Work order. Starting at the line containing "HSE06+D3(BJ) gives SbBO$_3$" and ending at the line containing "r²SCAN+rVV10 predicts that", print every line of the material below exactly, both ends included, and stop there.

#### Supplied material

HSE03 predicts that a (0001)-oriented Mg$_3$Pd$_4$Al$_2$ surface (P$\bar{3}$m1) (8.4 Å thin film) has a theoretical band gap of 0.00 eV.
HSE06 predicts that a (010)-oriented ordered In$_{0.4}$Al$_{0.6}$As surface (Cm) (8.3 Å thin film) has a theoretical band gap of 1.80 eV.
PBEsol gives the (010) surface of TaW5Mo (Fmm2) (11.2 Å film) a theoretical band gap of 0.00 eV.
HSEsol gives the (110) surface of TiIn (Pmma) (10.2 Å film) a theoretical band gap of 0.00 eV.
HSE06 predicts that a (001)-oriented Ni$_3$Si$_4$ surface (C2/m) (9.0 Å thin film) has a theoretical band gap of 0.00 eV.
r²SCAN+D3(BJ)-ATM gives AgP$_3$O$_8$ (C2/m) (remark: doubtful: it relaxed to a cell whose proportions differ from the given one's by over 8%) a theoretical band gap of 3.52 eV.
r2SCAN gives a (10$\bar{1}$0)-oriented Ca$_2$Cu$_3$Ge surface (P6$_3$/mmc) (9.2 Å thin film) a theoretical band gap of 0.00 eV.
PBEsol gives TiMo4 (R-3m) a theoretical band gap of 0.00 eV.
PBE0@PBE gives θ-alumina a theoretical band gap of 7.31 eV. In the lab, Al2O3 (C2/m) shows a band gap of 7.4 eV (θ).
HSE06 gives B-tantalum pentoxide a theoretical band gap of 4.66 eV. Measurements on Ta2O5 (phase not stated) find a band gap of 3.85 eV (crystalline).
HSE06 gives CoPdNi2 (R3m) a theoretical band gap of 0.00 eV.
HSEsol predicts that the (11-20) surface of CdHg2ZnS4 (P3m1) (8.1 Å film) has a theoretical band gap of 2.19 eV.
HISS predicts that a (111) film of Pt (about 9 Å thick, with Ni for the outermost Pt) has a theoretical band gap of 0.00 eV.
PBEsol predicts that a (110)-oriented Ti$_2$TaFe surface (P4/mmm) (8.4 Å thin film) has a theoretical band gap of 0.00 eV.
PBEsol+DMFT gives SrRuGa (P4/nmm) a theoretical band gap of 0.00 eV.
PBEsol predicts that GdTaO4 (P2/c) has a theoretical band gap of 3.46 eV.
PBEsol gives a (001) film of ScGe (about 10 Å thick, with Y for the outermost Sc) a theoretical band gap of 0.00 eV.
PBEsol predicts that a (001)-oriented Pd$_4$Cu$_3$In$_2$ surface (C2/m) (15.9 Å thin film) has a theoretical band gap of 0.00 eV.
HSEsol predicts that the (001) surface of AuAgSn2 (P21/m) (21.1 Å film) has a theoretical band gap of 0.00 eV.
LDA gives a (010)-oriented indium sulfide surface (P2$_1$/m) (13.6 Å thin film) a theoretical band gap of 1.11 eV. In experiments on bulk In2S3 (beta, tetragonal, I41/amd), the band gap is 2.0 eV (single crystal, optical absorption).
HSE06 predicts that a (11$\bar{2}$0)-oriented Zr$_2$ZnN surface (R$\bar{3}$m) (4.9 Å thin film) has a theoretical band gap of 0.00 eV.
HSE06+D3(BJ) gives SbBO$_3$ (P$\bar{1}$) a theoretical band gap of 4.14 eV.
r²SCAN+rVV10 predicts that a (11$\bar{2}$0)-oriented HgZn$_2$Se$_2$Te surface (P3m1) (8.4 Å thin film) has a theoretical band gap of 1.56 eV.
HSE06 gives a (100)-oriented ordered In$_{0.4}$Ga$_{0.6}$P$_{0.8}$As$_{0.2}$ surface (Imm2) (6.0 Å thin film) a theoretical band gap of 0.85 eV.
optPBE-vdW predicts that a (100)-oriented Hf$_2$Ni$_2$Zn$_3$ surface (C2/m) (4.1 Å thin film) has a theoretical band gap of 0.00 eV.
HSE06 gives the (110) surface of Cu2HgGeSe2Te2 (Fmm2) (14.9 Å film) (remark: doubtful) a theoretical band gap of 0.35 eV.
PBEsol predicts that a (001)-oriented Pb$_3$Sn$_2$SeTe$_4$ surface (I4/mmm) (15.8 Å thin film) has a theoretical band gap of 0.22 eV.
HSE06 predicts that the (11-20) surface of YH2Cl (P6/mmm) (11.4 Å film) has a theoretical band gap of 2.28 eV.
r2SCAN gives Ti8Cd2CuAg (Pmm2) a theoretical band gap of 0.00 eV.
HSE03 gives a (100)-oriented ScNi$_2$P$_2$ surface (I4/mmm) (5.6 Å thin film) a theoretical band gap of 0.00 eV.
HISS predicts that the (100) surface of Fe3Pt (I4/mmm) (7.3 Å film) has a theoretical band gap of 0.00 eV.
HSE06 gives Ti$_2$Cr (I4/mmm) a theoretical band gap of 0.00 eV.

First-principles data

DFT-r2SCAN run on MgSiF6 [Fm-3m] finished: enthalpy of formation = -3.6 eV atom⁻¹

[DD-PBE0 on HSE06 geometries] m-HfO2, Co_Hf, charge +2, spin 3/2, about C1 symmetry, nucleus: Hf with 7 O at 2.02 to 2.30 Å, 3.85 Å from the atom with the most spin (remark: hardly checked against measurements for such a metal; a lower, rearranged state exists; the ground state is unsure; the isotropic part lacks core polarization): ¹⁷⁷Hf Fermi contact hyperfine interaction = -8.90 MHz, ¹⁷⁷Hf dipolar HFC A_dip (A∥ = A_iso + 2A_dip) = -0.34 MHz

########

Response box.
HSE06+D3(BJ) gives SbBO$_3$ (P$\bar{1}$) a theoretical band gap of 4.14 eV.
r²SCAN+rVV10 predicts that a (11$\bar{2}$0)-oriented HgZn$_2$Se$_2$Te surface (P3m1) (8.4 Å thin film) has a theoretical band gap of 1.56 eV.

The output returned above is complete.